Insurer’s combined ratio drops to 108% as loss improves from £27.8m to £6.7m

Motor insurer Provident took a significant step towards profitability in 2010, having made heavy losses in 2009.

However, the UK motor insurance industry as a whole performed worse in 2010 than 2009, according to accountancy firm Deloitte’s study of insurers’ 2010 FSA returns. And prospects look bleak for profitability in 2011.

Provident made an after-tax loss of £6.7m which, while still a loss, was a significant improvement on the £27.8m loss it made in 2009.

The company’s combined ratio dropped to 108% from 120.5% and claims incurred, net of reinsurance, fell to £134.4m from £164.7m.

The insurer attributed the reduction in losses to the pricing and underwriting actions it took in 2009 and 2010 to address deteriorating loss ratio performance. This in turn was caused by the increasing frequency of bodily injury claims hitting UK motor insurers.

The company expects further improvement in 2011 because its underwriting and pricing actions have yet to take full effect.

Provident has also bought a quota-share reinsurance policy, under which 25% of all business written after 1 April 2010 was ceded to a third-party reinsurer.

However, Deloitte’s figures – presented at the accountant’s annual motor insurance seminar at the end of last week – showed that the motor industry’s combined ratio was 120% in 2010, up from 119% in 2009.

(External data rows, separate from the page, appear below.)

Relaxed crystal structures

TlNbWO6 (Ima2), relaxed in HSE06:
{"group": "Ima2", "cell": {"a": 7.266, "b": 10.572, "c": 7.317}, "sites": [["Tl", "4b", 0.25, 0.6111, 0.06], ["W", "4a", 0, 0, 0.0013], ["Nb", "4b", 0.25, 0.2719, 0.2245], ["O", "4b", 0.25, 0.9452, -0.0272], ["O", "4b", 0.25, 0.3082, -0.0293], ["O", "8c", 0.0603, 0.1232, 0.157], ["O", "8c", 0.0582, 0.1183, 0.7872]]}

TlNbTeO6 (Ima2), relaxed in HSE06:
{"group": "Ima2", "cell": {"a": 7.199, "b": 10.196, "c": 7.437}, "sites": [["Tl", "4b", 0.25, 0.6236, 0.065], ["Te", "4a", 0, 0, -0.0019], ["Nb", "4b", 0.25, 0.2392, 0.2721], ["O", "4b", 0.25, 0.9294, -0.0059], ["O", "4b", 0.25, 0.318, 0.0012], ["O", "8c", 0.0563, 0.1227, 0.1804], ["O", "8c", 0.0567, 0.1229, 0.8149]]}

Nb(BO3)(TeO3) (P21), relaxed in HSE06:
{"group": "P2_1", "cell": {"a": 5.109, "b": 6.031, "c": 8.849, "beta": 92.46}, "sites": [["Nb", "2a", 0.7748, 0, 0.7748], ["B", "2a", 0.6988, 0.2891, 0.0704], ["Te", "2a", 0.279, 0.3736, 0.6061], ["O", "2a", 0.6734, 0.1996, 0.9296], ["O", "2a", -0.0599, 0.3632, 0.1216], ["O", "2a", 0.4903, 0.2974, 0.1611], ["O", "2a", 0.1517, 0.3124, 0.4093], ["O", "2a", 0.5075, 0.1329, 0.6177], ["O", "2a", 0.0059, 0.2408, 0.7023]]}

Nb(BO3)(TeO3) (Pc), relaxed in HSE06:
{"group": "Pn", "cell": {"a": 5.245, "b": 5.994, "c": 8.799, "beta": 89.28}, "sites": [["Nb", "2a", 0, 0.8218, 0], ["B", "2a", 0.0135, 0.0322, 0.3217], ["Te", "2a", 0.4827, 0.4233, 0.1232], ["O", "2a", 0.9908, 1.0301, 0.1669], ["O", "2a", 0.2511, 0.021, 0.3833], ["O", "2a", 0.8007, 0.0464, 0.412], ["O", "2a", 0.1953, 0.6031, 0.1242], ["O", "2a", 0.708, 0.6526, 0.0863], ["O", "2a", 0.5227, 0.4122, 0.3314]]}

ScNbO3(TeO3) (P3), relaxed in HSE06:
{"group": "P3", "cell": {"a": 5.439, "c": 4.523}, "sites": [["Nb", "1a", 0, 0, 0], ["Sc", "1b", "1/3", "2/3", 0.5375], ["Te", "1c", "2/3", "1/3", 0.5145], ["O", "3d", 0.3616, 0.3345, 0.3035], ["O", "3d", 0.0714, 0.3216, 0.8024]]}

TlNbWO6 (Ima2), relaxed in HSE06:
{"group": "Ima2", "cell": {"a": 7.311, "b": 10.253, "c": 7.575}, "sites": [["Tl", "4b", 0.25, 0.1381, 0], ["Nb", "4a", 0, 0, 0.4005], ["W", "4b", 0.25, 0.7488, 0.1673], ["O", "4b", 0.25, 0.0626, 0.3655], ["O", "4b", 0.25, 0.6834, 0.3809], ["O", "8c", 0.0674, 0.6305, 0.6936], ["O", "8c", 0.0708, 0.6287, 0.0621]]}

Nb(BO3)(TeO3) (P3), relaxed in HSE06:
{"group": "P3", "cell": {"a": 5.114, "c": 5.315}, "sites": [["Nb", "1a", 0, 0, 0], ["B", "1b", "1/3", "2/3", 0.8051], ["Te", "1c", "2/3", "1/3", 0.4091], ["O", "3d", 0.3316, 0.276, 0.2276], ["O", "3d", 0.1291, 0.3632, 0.7989]]}

Nb(BO3)(TeO3) (P-1), relaxed in HSE06:
{"group": "P-1", "cell": {"a": 5.254, "b": 8.861, "c": 8.283, "alpha": 124.91, "beta": 115.12, "gamma": 90.03}, "sites": [["Nb", "2i", 0.7824, 0.7818, 0.0465], ["B", "2i", 0.8517, 0.1822, 0.16], ["Te", "2i", 0.5108, 0.7602, 0.3824], ["O", "2i", 0.8573, 0.0629, 0.2149], ["O", "2i", 0.076, 0.2277, 0.1378], ["O", "2i", 0.6257, 0.2601, 0.1348], ["O", "2i", 0.2902, 0.4967, 0.1261], ["O", "2i", 0.7354, 0.792, 0.2765], ["O", "2i", 0.232, 0.8649, 0.2871]]}

Relaxed structures: La4Y2O9

In La4Y2O9, every La atom was replaced by Sc, Ti or Lu. Each began in the structure of La4Y2O9, and the atoms and the lattice relaxed within its symmetry.

Sc4Y2O9 (R3), relaxed in PBEsol:
{"group": "R3", "cell": {"a": 5.96, "c": 17.153}, "sites": [["O", "3a", 0, 0, 0.1166], ["O", "3a", 0, 0, 0.4175], ["O", "3a", 0, 0, 0.7865], ["O", "9b", 0.0073, 0.6351, 0.3333], ["O", "9b", 0.0325, 0.355, 0.211], ["Sc", "3a", 0, 0, 0.5997], ["Sc", "9b", 0.0067, 0.3347, 0.7555], ["Y", "3a", 0, 0, 0.2604], ["Y", "3a", 0, 0, 0.9198]]}

Lu4Y2O9 (R3), held on the lattice of La4Y2O9, relaxed in PBEsol:
{"group": "R3", "cell": {"a": 6.62, "c": 17.877}, "sites": [["Lu", "3a", 0, 0, 0.5686], ["Lu", "9b", 0.0053, 0.3264, 0.0898], ["O", "3a", 0, 0, 0.1261], ["O", "3a", 0, 0, 0.4492], ["O", "3a", 0, 0, 0.7558], ["O", "9b", 0.0067, 0.5868, 0.6672], ["O", "9b", 0.0096, 0.323, 0.5472], ["Y", "3a", 0, 0, 0.2582], ["Y", "3a", 0, 0, 0.9298]]}

Relaxed structures: Sc2BiSe

One point defect at a time was put into Sc2BiSe: Sc vacancy (site 2 of 2); Se vacancy. The perfect cell has 28 atoms. Its lattice was held, and the atoms relaxed.

A neutral Sc vacancy (site 2 of 2) in Sc2BiSe (R3m), 28-atom cell, relaxed in r2SCAN (VASP):
{"group": "R3", "cell": {"a": 10.495, "c": 20.965}, "sites": [["Bi", "3a", 0, 0, 0.569], ["Bi", "9b", 0.0471, 0.2339, 0.2346], ["Bi", "9b", 0.1416, 0.7152, 0.5696], ["Sc", "3a", 0, 0, 0.1449], ["Sc", "9b", 0.0459, 0.2431, 0.9925], ["Sc", "9b", 0.0496, 0.2405, 0.8123], ["Sc", "9b", 0.1467, 0.7196, 0.3271], ["Sc", "9b", 0.147, 0.7199, 0.1444], ["Se", "3a", 0, 0, 0.7403], ["Se", "9b", 0.0509, 0.2442, 0.4075], ["Se", "9b", 0.1401, 0.7114, 0.7379]]}

A neutral Sc vacancy (site 2 of 2) in Sc2BiSe (R3m), 28-atom cell, relaxed in PBEsol (VASP):
{"group": "R3", "cell": {"a": 10.296, "c": 20.884}, "sites": [["Bi", "3a", 0, 0, 0.7118], ["Bi", "9b", 0.0456, 0.2292, 0.3786], ["Bi", "9b", 0.143, 0.7175, 0.7124], ["Sc", "3a", 0, 0, 0.2819], ["Sc", "9b", 0.0468, 0.2407, 0.139], ["Sc", "9b", 0.0515, 0.2408, 0.9528], ["Sc", "9b", 0.1452, 0.7183, 0.2853], ["Sc", "9b", 0.1471, 0.7188, 0.4729], ["Se", "3a", 0, 0, 0.8834], ["Se", "9b", 0.0494, 0.2409, 0.5495], ["Se", "9b", 0.1394, 0.7122, 0.88]]}

A neutral Se vacancy in Sc2BiSe (R3m), 28-atom cell, relaxed in r2SCAN (VASP):
{"group": "R3", "cell": {"a": 10.495, "c": 20.965}, "sites": [["Bi", "3a", 0, 0, 0.0014], ["Bi", "9b", 0.0457, 0.2362, 0.6639], ["Bi", "9b", 0.1453, 0.7133, 0.9963], ["Sc", "3a", 0, 0, 0.5708], ["Sc", "3a", 0, 0, 0.758], ["Sc", "9b", 0.047, 0.2362, 0.4241], ["Sc", "9b", 0.0481, 0.2411, 0.2387], ["Sc", "9b", 0.1389, 0.7143, 0.7552], ["Sc", "9b", 0.1427, 0.7134, 0.5737], ["Se", "9b", 0.0472, 0.2382, 0.8349], ["Se", "9b", 0.1409, 0.7143, 0.1679]]}

A neutral Se vacancy in Sc2BiSe (R3m), 28-atom cell, relaxed in PBEsol (VASP):
{"group": "R3", "cell": {"a": 10.296, "c": 20.884}, "sites": [["Bi", "3a", 0, 0, 0.5707], ["Bi", "9b", 0.0456, 0.2367, 0.2354], ["Bi", "9b", 0.1448, 0.7135, 0.5685], ["Sc", "3a", 0, 0, 0.141], ["Sc", "3a", 0, 0, 0.3312], ["Sc", "9b", 0.0472, 0.2372, 0.9976], ["Sc", "9b", 0.0479, 0.2398, 0.8086], ["Sc", "9b", 0.1419, 0.7142, 0.329], ["Sc", "9b", 0.1419, 0.7128, 0.1429], ["Se", "9b", 0.0478, 0.2389, 0.4057], ["Se", "9b", 0.1413, 0.715, 0.7389]]}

Underwriting losses exceeded £2bn. The 2010 combined ratio comprised a loss ratio of 96% and an expense ratio of 24%.

Furthermore, while this year is likely to be an improvement on the previous year, it is unlikely to mark a return to profitability. Deloitte reported that although there was a lack of consensus at its seminar about 2011 results, the average improvement expected by the 360 market participants was seven percentage points.

Therefore, the earliest the market as a whole can expect to be profitable is 2012.

According to Deloitte, a key reason for motor insurers’ poor performance in 2010 was their collective strengthening of reserves.

The accountancy company described this as the first significant strengthening since the last recession in the early 1990s.

While Provident’s underwriting performance bucked the trend indicated by Deloitte’s study, its investment performance was in keeping with industry-wide trends. Provident’s investment income almost halved to £1.8m from £3.6m.

Deloitte noted that in 2010 investment income did little to alleviate underwriting losses.

Provident’s remedial actions have reduced the number of policies – down 9% to 453,000 on 31 December 2010 from 495,000 at the end of 2009. However, revenues have been boosted by rate increases. Provident’s gross written premium increased 13.7% to £187.9m from £165.3m.

But the effects of the company’s new quota-share reinsurance programme reduced net written premium to £137.9m from £144.8m. Provident ceded £50m of its premium to reinsurers in 2010 compared with £20.5m in 2009.

The results were also helped by a 31% reduction in net operating expenses to £26.4m from £38.1m. Expenses themselves fell to £31m from £38m, and the costs were further offset by £4.6m received from reinsurance commission and profit participation in 2010. This figure was only £456,000 in 2009.

Provident has been part of French mutual insurance group Covea –which also owns Mutuelles du Mans Assurances (MMA) – since June. The sale was completed in April.

Provident is a sister company to MMA’s UK operation, MMA Insurance, and personal lines broker Swinton Group. It continues to be run as a separate operation.

We say …

? Provident’s results, which were in line with the industry average in 2009 and better in 2010, are further evidence that not all motor insurers are created equal – the bodily injury claims storm has been tackled more quickly by some companies than others.

? Rates are continuing to rise in 2011, but insurers will have to look beyond pricing to solve their problems. They can only push up prices so far before they get a consumer backlash.

? While Provident is being run as a distinct entity among Covea’s clutch of UK insurance businesses – it is still very much business as usual at the firm since its purchase – it will be interesting to see what changes are made to the business and its management as the acquisition beds in.